Many companies promoting these schemes are not regulated by the Financial Services Authority. We are therefore extremely concerned about the level of protection and the quality of advice they will provide clients.
If you wish to release tax-free cash from your pension and would like to speak to a REGULATED Independent Financial Adviser that specialises in this area please enquire. Read on for detailed information....
The last few months has seen a rising trend in the number of advertisements through various media formats claiming to offer individuals access to their pension funds prior to age 55. These options are often referred to using different terms but generally these all fall under the term ‘Pension Reciprocation Schemes’.
Previous versions have operated under either a ‘Trust Busting’ basis where UK pension funds were transferred to a new trust based pension scheme and the trustees released part of the monies against HMRC rules or a ‘QROPS’ basis where the UK funds were transferred to a QROPS (Qualifying Recognised Overseas Pensions Scheme). The QROPS is usually located in a country where the pension legislation and rules for taking benefits are more flexible than the UK enabling a release of part of the pot before the standard retirement age in the UK - again going against the spirit of HMRC rules.
The latest versions seem to be offering the option of a ‘loan’ of up to 50% of the fund irrespective of your age and they tell you that "It used only to be possible to take money at or after age 55. Now this has changed."
The normal minimum pension age of 55, however, has not changed and these schemes are trying slight of hand as many work on the basis of transferring to a new master trust scheme, which then entitles you to obtain the loan from a secondary master trust scheme (there is some form of investment into this scheme by the first scheme). As scheme 2 is not connected with the member then this scheme can offer a loan to them as an unconnected 3rd party, although a key concern is the commerciality of the arrangement.
Depending on which offering you look at, the options range from (the unbelievable) not having to repay the loan and there being no costs, to unclear conditions but which involve repaying the loan with rolled up interest (but no interest rate stated!) using non-pension assets and/or the tax free cash from the pension scheme at retirement.

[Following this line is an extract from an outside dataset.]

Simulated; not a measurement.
{"formula": "Ti4WPd3", "space_group": "P4/mmm", "property": "magnetocrystalline anisotropy and orbital moments", "method": {"name": "r²SCAN with spin–orbit coupling, by second variation with a local stand-in for r²SCAN's exchange–correlation kernel in the spins' response", "program": "dft", "known_error": "On 20 ferromagnetic metals in our tests, given their measured structures and orders, it had the measured easy direction for 15 and the anisotropy constant within a factor of two for 10, but another order can reverse its sign."}, "notes": ["Orbital moments are means over a site's atoms, within atomic spheres, in second variation, and positive where parallel to the atom's spin.", "The finest k-mesh has 7,776 points, with 79 empty bands and a smearing of 0.1 eV.", "The anisotropy is for 0 K, and includes the dipolar energy. We haven't tested the orbital moments against measurements.", "The remaining notes are on the crystal's structure and ground state.", "r²SCAN can give a metal moments that are too large, or that the real one lacks, and can choose the wrong order."], "caution": "Some of these results are doubtful; see the notes after them.", "structure": {"cell": {"a": 3.088, "c": 13.266}, "sites": [["Ti", "2g", 0, 0, 0.1174], ["Ti", "2g", 0, 0, 0.3722], ["W", "1c", 0.5, 0.5, 0], ["Pd", "1d", 0.5, 0.5, 0.5], ["Pd", "2h", 0.5, 0.5, 0.2424]], "relaxed_in": "r²SCAN", "starting_structure": "a calculated one from the Alexandria database"}, "values": {"anisotropy_constant_MJ_per_m3": -0.078, "anisotropy_energy_meV_per_magnetic_atom": -0.031, "easy_plane_at_right_angles_to": "c", "direction_is_clear_of_the_k_point_error": false, "orbital_moments_μB": {"spins along c": {"Ti2": -0.001}, "spins along a": {"Ti2": 0.006}}}, "ground_state": {"method": "r²SCAN", "program": "dft", "energy_above_hull_meV_per_atom": 53, "magnetic_order": "antiferromagnetic"}, "notes_on_the_results": {"notes": ["In the calculated order, spins are parallel out to 3.09 Å, and opposed in all of the Ti2–Ti2 pairs at 3.39 Å and in none at 4.37 Å. An element's sites are numbered as they come in the structure. The real crystal's pattern can be another.", "Spin–orbit coupling is added to the collinear state by second variation. In r²SCAN the spin moments within atomic spheres are Ti2 ±0.69, Pd2 ±0.04 μB.", "The spins come out lying in the plane at right angles to c. Along c they cost 0.0309 meV per magnetic atom more, so K = −0.078 MJ/m³, to within about 0.050 from the k-points and their smearing. K is too near its error, so which direction is easier isn't settled.", "In meV per magnetic atom, the energy along a less that along c is made of −0.0231 from spin–orbit coupling in second variation and −0.0078 from the dipolar fields of every atom's moment (without a sample's shape). Half the change in each element's spin–orbit energy is Ti −0.0035, W −0.0128, Pd −0.0036. That splits what two elements cause together equally between them, and would add up to the first part if second order were exact.", "The DFT code's own check of how the spins respond is poor here, so second variation may be far off a self-consistent result."]}, "run_times": {"this_property": ["r²SCAN single point with force-theorem magnetic anisotropy (8 atoms, 288 k-points, spin-polarised): 2.6 min on 4 vCPUs (AMD EPYC).", "r²SCAN single point with force-theorem magnetic anisotropy, 2 runs (8 atoms, 288 k-points, spin-polarised): 1.7 min (2,304-point k-mesh for the non-self-consistent bands) and 4.0 min (7,776-point k-mesh for the non-self-consistent bands) on 16 vCPUs (AMD EPYC).", "pymatgen, Ewald sums of magnetic dipoles: 1 s on 4 vCPUs (AMD EPYC).", "Together these used 1.7 vCPU-hours."]}}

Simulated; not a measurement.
{"fragment": "SiH3CH3", "formula": "SiCH6", "face": "PtSi(011)", "about": "Part of a network of reactions for the thermal atomic layer deposition of PtSi on itself. The slab was cut from the crystal at rev-vdW-DF2's lattice (a = 5.657, b = 3.626, c = 5.967 Å), and is 8.2 Å thick, with its lowest 50% of atoms held and Si outermost. In rev-vdW-DF2 it had the lowest surface energy of 37 endings of 9 low-index faces that aren't polar, each in its smallest cell, at chemical potentials midway between those of the film's equilibria with its two neighbouring solids. In rev-vdW-DF2's tests of this slab with Cl, CO and an adatom, a finer k-mesh than the energies' moved an energy of adsorption by up to 0.02 eV (1.4%), and more held layers by 0.11 eV (9.7%), where the percentages are of those energies' mean size.", "method": "Plane-wave PAW DFT. rev-vdW-DF2 made the structures and vibrations, from starts that learned potentials proposed, and r²SCAN+rVV10, optB88-vdW and RPBE are single points on those structures. optB88-vdW is close kin to rev-vdW-DF2, so their agreement shows little, and RPBE has no dispersion, so it binds large fragments too weakly. A star marks what is adsorbed. Each fragment is alone in its cell on a clean face, where a film that grows is crowded and rough. Energies are electronic, with no zero-point energy unless they say so. The slab is Pt48Si48, with its lowest 48 atoms held, in a cell of 1.58 nm² by 25 Å, with a dipole correction. Its k-mesh is 2×2 shifted for structures and 2×2 shifted for energies, which are extrapolated from a Gaussian smearing of 0.2 eV. Each energy had a search for lower electronic states. rev-vdW-DF2's also tested for a magnet, and the other methods have spin only where it found one. Free molecules and solids were relaxed in rev-vdW-DF2 too, in cells and meshes of their own, and each method has one cutoff for them and the slab. Atoms count as bonded within 1.22 times the sum of their covalent radii plus 0.1 Å, and hollows of different stacking aren't told apart.", "search": "The learned potential PET-MAD relaxed 40 starts, which were made by bringing the free molecule down onto the face, so a form that lies behind a barrier isn't among them. It then tried 16 changes to the lowest. Another learned potential relaxed 96 more starts. DFT relaxed 5 of the proposed structures.", "known_errors": ["Against 9 binding energies of H, O and small molecules on Ru, Rh and Ir, derived from measurements, the mean absolute error was 0.33 eV (29% of the mean size) in rev-vdW-DF2, 0.49 (43%) in r²SCAN+rVV10, 0.33 (29%) in optB88-vdW and 0.29 (25%) in RPBE. In rev-vdW-DF2, all of them were too strong. RPBE's error is mostly that of NH₃ and two alkanes, which it binds too weakly or not at all. In rev-vdW-DF2, 7 differences between them of over 0.2 eV (0.61 on average) were 25% off, and 100% had the right sign. So rev-vdW-DF2 missed our pass mark (0.2 eV and 25%, with differences under 50% off and 85% right in sign). Trends between faces are barely tested. No measured case had a halogen, a precursor or a large ligand, or was on Mo or a compound.", "A random 75 early fragments were searched again, about three times as hard and from another seed. In rev-vdW-DF2 that found a state over 0.1 eV lower (3% of a mean formation energy) in 6 of them, by at most 0.8 eV. The larger ones among them had had about 50 to 65 starts on PET-MAD, where later ones have 112."], "adsorption_energy_eV": {"reaction": "SiH3CH3(g) → SiH3CH3*", "rev-vdW-DF2": -0.3, "r²SCAN+rVV10": -0.33, "optB88-vdW": -0.38, "RPBE": 0.17, "range": "0.55 eV, 186% of their mean size (0.08 eV without RPBE)", "signs": "differ"}, "formation_energy_eV": {"reaction": "CH4(g) + SiH4(g) → SiH3CH3* + H2(g)", "rev-vdW-DF2": -0.06, "r²SCAN+rVV10": -0.07, "optB88-vdW": -0.14, "RPBE": 0.49, "range": "0.63 eV, 332% of their mean size (0.08 eV without RPBE)", "signs": "differ"}, "desorption": {"about": "Whole, by detailed balance with an ideal gas, assuming that every collision sticks with no barrier, on 15 sites a nm². It may react sooner. The adsorbate's atoms vibrate harmonically on a rigid slab, with imaginary modes and those under 50 cm⁻¹ raised to that, which understates the entropy of what is loosely bound.", "°C": [200, 300, 400], "rev-vdW-DF2_zero_point_change_on_adsorbing_eV": 0.01, "free_energy_of_adsorption_at_10_Pa_eV": {"rev-vdW-DF2": [0.74, 0.95, 1.15], "r²SCAN+rVV10": [0.72, 0.92, 1.12], "optB88-vdW": [0.66, 0.87, 1.07]}, "log10_rate_constant_per_s": {"rev-vdW-DF2": [12.0, 12.4, 12.6], "r²SCAN+rVV10": [11.7, 12.2, 12.4], "optB88-vdW": [11.1, 11.7, 12.0], "range": [0.9, 0.7, 0.6]}, "unbound_at_this_structure_or_too_weakly_bound_for_a_rate_in": ["RPBE"]}, "in_rev-vdW-DF2": {"bonded": "no bond to the slab", "bonds_to_the_slab_Å": "none, and the nearest contact is 3.15 Å", "own_bonds_Å": {"C1–H2": 1.1, "C1–H3": 1.1, "C1–H4": 1.1, "C1–Si5": 1.88, "Si5–H6": 1.49, "Si5–H7": 1.5, "Si5–H8": 1.5}, "bader_charge_e": -0.03, "bader_charges_e": {"C1": -0.72, "H2": 0.01, "H3": 0.01, "H4": 0.01, "Si5": 2.66, "H6": -0.66, "H7": -0.67, "H8": -0.67}, "work_function_eV": {"clean": 5.07, "with_it": 5.02}, "largest_move_of_a_slab_atom_Å": 0.02, "wavenumbers_cm-1": "25 41 56 61 78 115 212 501 504 681 849 851 897 918 926 1239 1402 1405 2117 2136 2152 2938 3008 3020", "poses_and_their_eV_above_it_on_the_structures_mesh": [["no bond to the slab", 0.0], ["no bond to the slab", 0.03]], "structure_Å": "C1 0.00 0.00 2.93; H2 -0.82 0.63 3.29; H3 0.22 0.29 1.89; H4 0.89 0.22 3.54; Si5 -0.46 -1.82 3.04; H6 -0.74 -2.21 4.45; H7 -1.67 -2.12 2.22; H8 0.67 -2.67 2.54"}, "run_times": ["a search for a fragment's poses with the learned potential PET-MAD (104 atoms): 218 s on 16 vCPUs (AMD EPYC).", "relaxations with a learned potential, and not DFT (104 atoms): 11 s on one shared H100.", "rev-vdW-DF2 relaxation of a slab, 6 runs (96 to 104 atoms): 43 to 973 s each on 16 vCPUs (AMD EPYC, Intel Xeon).", "rev-vdW-DF2 single point on a slab, with a search for lower electronic states, 3 runs (96 to 104 atoms): 25 to 524 s each on 16 vCPUs (AMD EPYC, Intel Xeon).", "r²SCAN+rVV10 single point on a slab, with a search for lower electronic states, 2 runs (96 to 104 atoms): 137 to 164 s each on 16 vCPUs (AMD EPYC).", "optB88-vdW single point on a slab, with a search for lower electronic states, 2 runs (96 to 104 atoms): 42 to 77 s each on 16 vCPUs (AMD EPYC, Intel Xeon).", "RPBE single point on a slab, with a search for lower electronic states, 2 runs (96 to 104 atoms): 25 to 50 s each on 16 vCPUs (AMD EPYC, Intel Xeon).", "rev-vdW-DF2 force constants of an adsorbate by finite differences in the DFT code, 2 runs (104 atoms): 1,106 to 1,875 s each on 16 vCPUs (Intel Xeon)."]}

The concern here is that there is often no clear guidance as to how the schemes work and the impact on the clients fund both now and at retirement.
It is also important to note that quite often these schemes are either offered by unregulated companies (one site states “We are introducers under contract to a company under contract to the relevant IFA and pension fund managers”) or on a non-advised basis, but should you recommend a client to transfer to such a scheme then this advice would be regulated and appropriate care needs to be taken.
Either way, these products and processes will all have a detrimental impact on the level of income the client will receive at their stated retirement age as no one is going to give the client money for nothing, and the area they will lose out in is their pension fund (and potentially all of it could be depleted).
We are also currently seeing an ongoing emphasis on the importance of saving for retirement and trying to place less reliance on the state for income. These products clearly go against this mantra, and it is unlikely the Government will endorse this type of approach due to HMRC anti avoidance and value shifting rules.
Advisers should beware recommending that their clients use these products because any loopholes that may currently exist allowing these practices to happen could be closed at any time and HMRC could also apply penal retrospective charges or tax penalties, including revoking the tax status of the pension scheme.
And as a spokesman for HMRC said recently: "HMRC cannot comment on any individual scheme, however, we have a responsibility to ensure everyone pays the correct amount of tax owed and any scheme whereby a member gains access to a pension pot prematurely is likely to give rise to unauthorised payment charges."